The surge in foreign selling of gilt-edged bonds and short-term UK Treasury bills is also reinforcing growing fears over the effectiveness of the Bank of England’s controversial quantitative easing (QE) scheme to pump newly created money through the economy.
Bank of England figures released on Monday highlighted record overseas sales of UK government debt during the three months from March to May.
Foreign investors dumped a total of £22 billion in their holdings of UK gilts and Treasury bills, mainly selling these to the Bank itself, through its QE scheme.
In May alone, foreign institutions sold £3 billion in Treasury bills and £900 million in gilts. In March there were record net overseas disposals of gilts worth £7 billion; in April, selling reached a record £10.9 billion.
With the Bank expected to wind up its huge purchases of gilts under QE in the next few months, some economists fear that, without this vast £125 billion asset-buying drive, the scale of foreign dumping of government debt signals that the Treasury might struggle to meet its future funding needs through finding enough buyers for fresh gilt issues.
Michael Saunders, of Citigroup, said that the Treasury could be forced to make gilts appear better value by paying out more in interest to “tempt back foreign investors, without whom the funding arithmetic looks impossible to meet”. He added: “The gap left by foreign net sales of UK public sector debt is being filled at present by the Bank of England. But the Bank’s gilt-buying programme is likely to end soon.”
Those concerns come as the Organisation for Economic Co-operation and Development called yesterday for “more explicit” spending cuts and tax increases to curb Britain’s vast budget deficit, which it expects to reach 14 per cent of GDP in 2010-11. That implies £30 billion more borrowing than Alistair Darling, the Chancellor, has already factored into Treasury forecasts.
Mr Saunders and other analysts also believe that, with foreign investors exploiting the Bank’s asset-buying under QE as an easy route to sell part of their gilt holdings, this, in turn, is undermining the effectiveness of the radical measures that are aimed at jump-starting the economy.
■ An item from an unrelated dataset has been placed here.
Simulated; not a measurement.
{"formula": "WMo3Se8", "space_group": "P-6m2", "property": "dielectric response", "method": {"name": "r²SCAN perturbation theory for the field, and r²SCAN+rVV10 finite displacements for the vibrations, at 0 K", "program": "dft"}, "notes": ["In our tests on crystals that have gaps under 1.5 eV and no Pb or Bi, the electronic permittivity was up to 40% off.", "The indices and the reflectance, at normal incidence, hold well below the gap and above the vibrations, and the polarisability is by Clausius and Mossotti's relation. A single permittivity is a mean over directions, and the single index and the reflectance follow from the mean electronic permittivity. The principal indices are listed lowest first, and the birefringence is their spread.", "Tensors have x along a and y in the plane of a and b, and a Born tensor is that of the atom at its site's listed position, with a row for each direction of the field. An element's sites are numbered in the structure's order.", "The listed frequencies are harmonic, at Γ and transverse, with each degenerate set given once. Stability away from Γ wasn't calculated.", "The static permittivity is for a cell that keeps its shape, so it leaves out any part from a piezoelectric strain.", "The values leave out spin–orbit coupling."], "caution": "Some of these results are doubtful; see the notes after them.", "values": {"static_permittivity": 12.9, "electronic_permittivity": 12.6, "ionic_permittivity": 0.26, "refractive_index": 3.55, "principal_refractive_indices": [2.579, 3.945, 3.945], "birefringence": 1.365, "reflectance_below_the_gap": 0.314, "electronic_polarisability_Å3_per_formula_unit": 47.0, "static_permittivity_tensor": [[15.9, 0, 0], [0, 15.9, 0], [0, 0, 6.71]], "electronic_permittivity_tensor": [[15.6, 0, 0], [0, 15.6, 0], [0, 0, 6.65]], "born_charges_e": [{"site": "W", "mean": -0.93, "tensor": [[-1.08, 0, 0], [0, -1.08, 0], [0, 0, -0.64]]}, {"site": "Mo1", "mean": -1.33, "tensor": [[-1.62, 0, 0], [0, -1.62, 0], [0, 0, -0.76]]}, {"site": "Mo2", "mean": -1.33, "tensor": [[-1.62, 0, 0], [0, -1.62, 0], [0, 0, -0.75]]}, {"site": "Se1", "mean": 0.67, "tensor": [[0.81, 0, 0], [0, 0.81, 0], [0, 0, 0.39]]}, {"site": "Se2", "mean": 0.67, "tensor": [[0.81, 0, 0], [0, 0.81, 0], [0, 0, 0.38]]}, {"site": "Se3", "mean": 0.46, "tensor": [[0.54, 0, 0], [0, 0.54, 0], [0, 0, 0.3]]}, {"site": "Se4", "mean": 0.67, "tensor": [[0.81, 0, 0], [0, 0.81, 0], [0, 0, 0.38]]}], "infrared_active_frequencies_cm-1": [16, 24, 28, 42, 169, 246, 247, 287, 287, 309, 353, 355], "permittivity_that_each_adds": [0.0, 0.0, 0.0, 0.0, 0.0, 0.0, 0.03, 0.0, 0.21, 0.0, 0.01, 0.0], "other_optical_frequencies_cm-1": [18, 31, 168, 170, 175, 244, 247, 253, 287, 355], "highest_polar_longitudinal_frequency_cm-1": 355}, "structure": {"cell": {"a": 3.304, "c": 26.212}, "sites": [["W", "1a", 0, 0, 0], ["Mo", "1b", 0, 0, 0.5], ["Mo", "2h", "1/3", "2/3", 0.2502], ["Se", "2g", 0, 0, 0.187], ["Se", "2g", 0, 0, 0.3135], ["Se", "2h", "1/3", "2/3", 0.0635], ["Se", "2h", "1/3", "2/3", 0.4368]], "relaxed_in": "r²SCAN+rVV10", "starting_structure": "a calculated one from the Alexandria database"}, "ground_state": {"method": "r²SCAN+rVV10", "program": "dft", "energy_above_hull_meV_per_atom": 0, "magnetic_order": "none"}, "notes_on_the_results": {"notes": ["The least direct gap is only 1.37 eV in r²SCAN, whose gaps are usually too narrow, so the electronic permittivity and the figures that follow from it may be too large. In our tests r²SCAN's ε∞ was 7% above measurement in GaAs, but 29% in Cu₂O, whose band edge has d states.", "Of the 0.26 that the ions add to the mean permittivity, 0.21 comes from the vibration at 287 cm⁻¹ (kinetic energy 62% Mo and 38% Se) and 0.03 from that at 247 cm⁻¹ (54% Se and 46% W). The polar vibrations' mean frequency, weighted by what each adds and taken over inverse squares, is 284 cm⁻¹. That leaves out those under 247 cm⁻¹, which together add under 0.01.", "The lowest optical vibration's kinetic energy is 54% Se, 29% W and 17% Mo, and the highest one's 62% Mo and 38% Se.", "The lowest frequency is too near zero to tell whether the crystal would distort, since for such a vibration a real one under 20 cm⁻¹ can't be told from an imaginary one.", "The remaining notes are on the crystal's structure and ground state.", "The crystal's relaxation began in space group P3m1 with 12 atoms in the primitive cell, and ended within 0.03 Å of the higher symmetry of space group P-6m2.", "At its size, the gap in r²SCAN+rVV10 is typically 20 to 40% too narrow, by our tests, and can be under half the real one."], "on_the_method": {"known_error": "In our tests against measurements, in r²SCAN, electronic permittivities over 5, in transition metals' compounds, were typically 16% too high (12 crystals), and static ones under 20 in those compounds were 13% off (10, mostly measured at room temperature)."}}, "run_times": {"this_property": ["r²SCAN+rVV10 finite-difference Γ-point phonons with their ground state (12 atoms, 200 k-points): 2.3 min on 16 vCPUs (AMD EPYC).", "r²SCAN DFPT permittivity and Born charges with their ground state (12 atoms, 200 k-points, 200-point k-mesh for the density and further k-points of its own for the field's response): 31 s on 16 vCPUs (AMD EPYC).", "Together these used 45 vCPU-minutes."]}}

The Bank’s intention is that the newly created money it uses to buy up assets under the QE plan should flow into the economy through various channels, yet much of the beneficial effects may be lost if the funds flow overseas, instead.
The Bank insists that this damage is offset, since the flow of funds abroad weakens the pound, giving a boost to British competitiveness. Analysts think that QE’s impact is undercut.
Mr Saunders argued: “The effectiveness of QE in lifting core money growth surely has been diluted to a considerable extent by the heavy bias [by the Bank] to buying gilts off foreign investors, and UK banks, rather than the UK non-bank private sector.”